A sunny morning in late Fall, a quiet Sunday morning. A scrub jay complaining somewhere offstage. Shadows of leaves. Reflections from the birdbath making wavery lines on the hedge, as if the whole world were lightly underwater. Beyond, through the thin spots of the hedge, the sun wavers on the neighbor's lawn and chicken run as well, and slantwise to that a few yellow bamboo leaves drift down.
There's a huge sadness behind me. I'm curled like a cat in its lap, feeling the rise and fall of its breath. Who knew it would take so long? How many corners would be turned, to reveal further corners in the far distance?
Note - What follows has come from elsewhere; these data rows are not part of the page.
Calculated properties

rev-vdW-DF2 predicts that the reaction Ru(CH2CHCHCH)(PhEt)* → Ru(PhEt)* + CH2CHCHCH* on Ru(10-11) (PhEt: ethylbenzene) (remark: the saddle has no imaginary mode on a rigid slab; the barrier may be too low, as DFT didn't follow the whole path) has a Ru-C distance in the transition state (breaking bond) of 2.85 Å, a net Bader charge on the adsorbate in the transition state of -0.80 e and a zero-point correction to the forward barrier of -0.02 eV.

Computed values

Crystal & Space group & System & Method & Lowest optical phonon at the zone centre (negative if imaginary) [cm⁻¹] \\
\hline
Hf3TiP4 & P3m1 & at 7.5 GPa & DFT-PBEsol & 97.24 \\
intermetallic Pt4AgZn5 (P4/mmm, tetragonal) / r2SCAN meta-GGA / interband ε2 (3 eV): 9.6 / interband ε2 (5 eV): 6.2
Rb2K2CdAs2 (R-3m) / r²SCAN+rVV10 / hole mass (in the ab plane): 2.1 m_e / hole mass (along c): 3.8 m_e
LaGa4Al2 (Immm) / r2SCAN meta-GGA / wavelength (dip in reflectance): 440 nm / reflectance (dip in reflectance): 59 %
intermetallic La14ScAl (P4/mmm, tetragonal) / r2SCAN meta-GGA (remark: metallic, and in good metals electrons carry most of the heat) / bulk over shear modulus: 1.57 / longitudinal sound speed: 2.88 km/s / transverse sound speed: 1.69 km/s / mean sound speed: 1.87 km/s / Debye temperature: 171 K / minimum lattice thermal conductivity: 0.33 W/(m K)
intermetallic Zr6Ir5Pd (P2/m, monoclinic) / r2SCAN meta-GGA / unscreened plasma energy of free electrons: 4.93 eV / least unscreened plasma energy over polarisations: 4.45 eV / lowest plasmon: 11.81 eV / plasmonic quality −ε1/ε2 at 633 nm: 0.38 / sunlight absorbed by an opaque piece: 38 % / daylight through a 10 nm film: 36 %
Y6Au2Se3S (C2/m) / r2SCAN meta-GGA / unscreened plasma energy of free electrons: 2.74 eV / least unscreened plasma energy over polarisations: 2.18 eV / lowest plasmon: 12.46 eV / plasmonic quality −ε1/ε2 at 633 nm: 0.14 / sunlight absorbed by an opaque piece: 54 % / daylight through a 10 nm film: 48 %
potassium scandium phosphide (K3ScP2) (Ibam, orthorhombic) / r²SCAN+rVV10 shifted to the HSE06 gap / refractive index at 589 nm (along a): 2.56 / refractive index at 589 nm (along b): 2.58 / refractive index at 589 nm (along c): 2.84
intermetallic Pt3Au (Pm-3m, cubic) / r2SCAN meta-GGA / formation energy: 0.05 eV/atom
Fe2OF3 (Cmcm) / HSE06 hybrid DFT / calculated least direct gap: 2.85 eV
Ti2CuSn (P4/mmm) / r2SCAN meta-GGA / formation energy: -0.28 eV/atom
intermetallic Mg6ZnAl2 (P-62m, hexagonal) / r2SCAN meta-GGA / width of hyperbolic range: 0.00 eV / mean interband ε2 from 800 to 2500 nm: 58
rubidium lead neptunium chloride (RbPb2NpCl8) (P2/m, monoclinic) / r²SCAN+U / nearest neighbours (Np–Cl): 2.75 Å / nearest neighbours (Pb–Cl): 2.83 Å / nearest neighbours (Rb–Cl): 3.18 Å
rubidium manganese iodide (Rb2MnI6) (Fm-3m, cubic) / r²SCAN+U+rVV10 / magnetisation: 0.10 T / spin polarisation at Fermi level: 50 %
Tl2CuCdF6 (I4/mmm) / r²SCAN+U / energy above hull: 5 meV/atom / density: 7.49 g/cm³ / formation energy with spin-orbit coupling: -2.061 eV/atom
Pt3TeS8 (R-3m, rhombohedral) / HSE06 hybrid DFT / calculated least direct gap: 0.72 eV / calculated band gap with spin-orbit coupling: 0.74 eV / calculated least direct gap with spin-orbit coupling: 0.77 eV
Na2ScInSi4O12 (C2) / r2SCAN meta-GGA / volume: 11.5 Å³/atom
Cu2HgSiTeS3 (Cm, monoclinic) / r2SCAN meta-GGA / elastic constant (C46): -1.7 GPa
K3MnO4 (I-42m) / r²SCAN+U shifted to the HSE06 gap / refractive index at 589 nm (across c): 1.76 / refractive index at 589 nm (along c): 1.75
LiTl2BSe4 (I-4, tetragonal) / r²SCAN+rVV10 / quadrupole coupling size (B): 0.078 MHz / highest NQR line (B): 0.039 MHz / field gradient Vzz (Se): -25.7 ×10²¹ V/m² / field gradient's asymmetry (Se): 0.79
intermetallic CeAu2Al2 (P4/nmm, tetragonal) / r2SCAN meta-GGA / formation energy: -0.79 eV/atom
intermetallic CaHfCu10 (Pmmm, orthorhombic) / r2SCAN meta-GGA / permittivity at 633 nm (ε1): -9.7 / permittivity at 633 nm (ε2): 12
promethium uranium oxide (Pm2UO6) (Immm, orthorhombic) / r2SCAN meta-GGA / hole mass (along a): 1.1 m_e / hole mass (along b): 2.0 m_e / hole mass (along c): 2.5 m_e
BaLaSb (I4/mmm) / r²SCAN+rVV10 / site moments (Ba): 0.05 μB / site moments (La): 0.37 μB
sodium tin vanadium chloride (NaSn2VCl8) (P2/m, monoclinic) / r²SCAN+U+rVV10 / nearest neighbours (V–Cl): 2.34 Å / nearest neighbours (Sn–Cl): 2.68 Å / nearest neighbours (Na–Cl): 2.69 Å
Ca₃Ag₃Zn₈ in Immm / r²SCAN / interband imaginary permittivity ε″ at 0.5 eV 96 / interband imaginary permittivity ε″ at 0.75 eV 57 / interband imaginary permittivity ε″ at 1 eV 48 / interband imaginary permittivity ε″ at 1.25 eV 38 / interband imaginary permittivity ε″ at 1.5 eV 29 / interband imaginary permittivity ε″ at 2 eV 13
RbLuP₂S₆ in P1̄ / r²SCAN / conduction-band density-of-states effective mass 3.0 mₑ / effective conduction band density of states (300 K) 1.3e+20 cm⁻³ / energy separation between the two lowest conduction bands 0.15 eV / hole effective mass mh* 2.2 mₑ / valence-band density-of-states effective mass 3.8 mₑ / VB effective density of states at 300 K 1.8e+20 cm⁻³
SrCoCuGe₂ in I4̄m2 / r²SCAN / maximum spin moment within an atomic sphere 1.61 μB
Mg₃IrO₆ in R3̄ / r²SCAN / VB effective density of states at 300 K 5.7e+20 cm⁻³ / energy separation to the next valence band of the same spin 0.00 eV / absolute VBM↑–VBM↓ separation 0.14 eV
YbSnSb (Cmcm) | BEEF-vdW | average volume per atom 27.5 Å³/atom
selenium dioxide (P2_1) | r2SCAN+rVV10 | average volume per atom 14.8 Å³/atom; vs lab value: SeO2 (P42/mbc): volume = 14.75 Å³/atom (286 K, diffraction)
Li3NiSi (R3m) | r²SCAN | average volume per atom 12.8 Å³/atom
Y7Sc3Ge6 (P-62m) | PBE | average volume per atom 24.0 Å³/atom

But. To practical things. Start the chili, get a shower, go into work and get a few processes underway. I'm getting better at inhabiting my life, at bringing my attention to what's actually under my hands. Thinking about shopping and cooking and cleaning, deploying my resources of time and attention as if I actually meant to have the life that I have. I have camped in my life too much, spent too much time in it as if it was a hotel room rather than a house. I've indulged myself too much, ordering stuff in and leaving it to the staff to clean up: that's one way to look at it. Or you could say, I have indulged myself too little: I've never bothered to make myself really at home. I'm trying to do that now.
But today I'm wistful, and full of regrets and second thoughts. Other half-lived lives move away, out of my range of vision. If I try to look straight at them they disappear.
A book I read recently suggested that I write about what my life will be like ten years from now, when all my dreams have come true and all my projects are accomplished. The exercise was so foreign to me -- entailed thinking so differently than I usually think -- that I resolved to do it. But I've failed so far to get started. Ten years, who knows if I even have ten years? What should I be hoping for? What might I be trying to do, in that time scale? I think in the main it's a good thing not to be obsess on the future, not to make life something that's going to happen later when I've achieved X or obtained Y. But drawing a complete blank on one's future is maybe taking it too far. And surely how I order my life implies its ten-year goals, for better or worse? My habits and daily activities point to some ten-year conclusion: is it one I want?
4 comments:
This being 60 is so strange to me. I am looking at a 20 year timeline (presuming I don't get eaten up by dementia or drop dead of a heart attack, both possible given my family history).
I can't even begin to plan for this time. I have lived day-to-day and month-to-month for so long now the notion of planning for a longer stretch is not even possible for me.
And other than a bundle of inclinations and interests, I have no idea who I actually am.
Yeah. I don't think the author of my book even thought about readers who would say "well, ten years, that puts me in the endgame, right?" :-)
Ah, I don't like this conversation.
I think the best way to deal with the massive fear it arouses is with pictures. Don't worry about goals. Find images of things and situations that feel perfect and ideal to you. Make a (ahem) vision board. Put it on the wall. It's easier than trying to put form and words on it and releases you from the impossibilities of making those things come true.
I don't want to think about fifty, because of that short hop to sixty and then the very visible endgame. My mother died at fifty-seven. It's all too short, it's all too hard, and I have the people I created and their uncertain futures to worry about. Staying in bed and worring about it all seems to be the most likely response...
The advice from that book sounds lonely and sad. Should we really figure out a personal wishlist for ten years based on our individual dreams? We are social animals and live in a very volatile environment.
If we worry, and of course we do, let's at least share it somewhat. I can see a better outcome that way.